The next problematic phrase was “The non-X81X are ignored by almost all X82X computers”. In the translation to Hebrew, the “non-” part was ignored, so the sentence’ meaning was reversed. Once again, the translation into the three other languages was correct (the X81X thing is explained below).
So if I once had the speculation that the machine translates the words into an intermediate format that somehow contains the meaning, and takes it into the target language from there, it’s definitely not the case. Whether there’s a misunderstanding or not in the translation depends on the target language.
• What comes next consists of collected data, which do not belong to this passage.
N 1.595 4.603 17.029
N 4.784 4.603 17.029
N 7.973 4.603 17.029
N -3.189 7.365 17.029
N 0 7.365 17.029
N 3.189 7.365 17.029
Ga 0 0 17.669
Ga -4.784 2.762 17.669
Ga -1.595 2.762 17.669
Ga 1.595 2.762 17.669
Ga 4.784 2.762 17.669
Ga -6.378 5.524 17.669
Ga -3.189 5.524 17.669
Ga 0 5.524 17.669
Ga 3.189 5.524 17.669
Ga 6.378 5.524 17.669
Ga -1.595 8.286 17.669
Ga 1.595 8.286 17.669
N 0 0 19.626
N -4.784 2.762 19.626
N -1.595 2.762 19.626
N 1.595 2.762 19.626
N 4.784 2.762 19.626
N -6.378 5.524 19.626
N -3.189 5.524 19.626
N 0 5.524 19.626
N 3.189 5.524 19.626
N 6.378 5.524 19.626
N -1.595 8.286 19.626
N 1.595 8.286 19.626
Ga -3.189 1.841 20.266
Ga 0 1.841 20.266
Ga 3.189 1.841 20.266
Ga -7.973 4.603 20.266
Ga -4.784 4.603 20.266
Ga -1.595 4.603 20.266
Ga 1.595 4.603 20.266
Ga 4.784 4.603 20.266
Ga 7.973 4.603 20.266
Ga -3.189 7.365 20.266
Ga 0 7.365 20.266
Ga 3.189 7.365 20.266
N -3.189 1.841 22.223
N 0 1.841 22.223
N 3.189 1.841 22.223
N -7.973 4.603 22.223
N -4.784 4.603 22.223
N -1.595 4.603 22.223
N 1.595 4.603 22.223
N 4.784 4.603 22.223
N 7.973 4.603 22.223
N -3.189 7.365 22.223
N 0 7.365 22.223
N 3.189 7.365 22.223
Ga 0 0 22.863
Ga -4.784 2.762 22.863
Ga -1.595 2.762 22.863
Ga 1.595 2.762 22.863
Ga 4.784 2.762 22.863
Ga -6.378 5.524 22.863
Ga -3.189 5.524 22.863
Ga 0 5.524 22.863
Ga 3.189 5.524 22.863
Ga 6.378 5.524 22.863
Ga -1.595 8.286 22.863
Ga 1.595 8.286 22.863
N 0 0 24.82
N -4.784 2.762 24.82
N -1.595 2.762 24.82
N 1.595 2.762 24.82
N 4.784 2.762 24.82
N -6.378 5.524 24.82
N -3.189 5.524 24.82
N 0 5.524 24.82
N 3.189 5.524 24.82
N 6.378 5.524 24.82
N -1.595 8.286 24.82
N 1.595 8.286 24.82
Ga 1.59 10.122 25.443
Ga -3.184 1.841 25.465
Ga -0.002 1.842 25.477
Ga 3.186 1.843 25.487
Ga -4.777 4.604 25.462
Ga -1.596 4.606 25.473
Ga 1.593 4.604 25.47
Ga 4.778 4.599 25.456
Ga -3.187 7.365 25.465
Ga -0.003 7.359 25.464
Ga 3.186 7.356 25.478
Ga -1.592 10.123 25.484
N -0.008 1.827 27.426
N -4.769 4.587 27.416
N -1.609 4.611 27.412
N 1.588 4.592 27.408
N 4.767 4.576 27.389
N -0.004 7.335 27.398
N 6.379 7.345 27.411
N -3.185 7.365 27.401
N 1.582 10.094 27.371
N -6.387 7.343 27.475
N 3.185 7.326 27.455
N -1.588 10.112 27.471
Ga -9.543 5.512 28.036
Ga -6.383 5.471 28.014
Ga 6.356 5.507 28.018
Ga 1.578 8.255 28.022
Ga 4.79 8.265 28.017
Ga -1.612 2.775 28.089
Ga 1.574 2.766 28.081
Ga -3.19 5.535 28.063
Ga -0.008 5.498 28.064
Ga 3.184 5.469 28.085
Ga -1.584 8.25 28.084
Ga -4.77 8.271 28.052
O -6.576 5.083 29.803
O 6.044 5.362 29.832
O -1.578 2.891 29.878
O 1.367 2.921 29.912
O 3.187 5.095 29.93
O 0.072 5.506 29.923
O -9.275 5.584 29.929
O -3.183 5.701 29.913
O -1.492 8.02 29.909
O 4.77 8.184 29.86
O -4.564 8.281 29.898
O 1.352 8.326 29.869
Mg -0.206 1.872 30.758
Nb 1.605 10.109 30.916
Mg -1.833 4.5 30.979
Nb 4.921 4.653 31.088
Nb 1.591 4.445 31.183
Nb -3.376 7.224 31.166
Nb -0.061 7.357 31.158
Nb 4.837 8.152 31.658
O 1.308 6.196 31.933
O 6.079 3.527 32.021
O -1.654 6.536 31.952
O 0.339 8.93 32.044
O -3.228 3.503 32.146
O 3.13 3.724 32.105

I’m optimistic and hope that Hebrew is in particular prone to errors, so if I clean up the translation to Hebrew, it will hopefully work with other languages. However odds are that each language has its own pitfalls. Even though it really seems like the translation to Hebrew from any language is bad in particular. Including changing the meaning of the text. Also, I’ve found that plain idioms like “it doesn’t hurt” are often translated horribly to Hebrew but get perfectly OK in CJK languages. But then, I don’t know about misses in CJK languages that were OK in Hebrew…? And yet, after checking numerous expressions (“bite back”, “copy-paste” and a lot of this sort) it really seems like Hebrew is really bad off.
This way or another, the only sure benefit of checking the translation to Hebrew is that it does, after all, remove some ambiguities, whether that is necessary or not. Actually, I found tons of plain typos by looking at this translation, so that alone justifies this phase. It’s difficult to proofread text exactly as it was written, but reading it again in another language feels as if someone else wrote it.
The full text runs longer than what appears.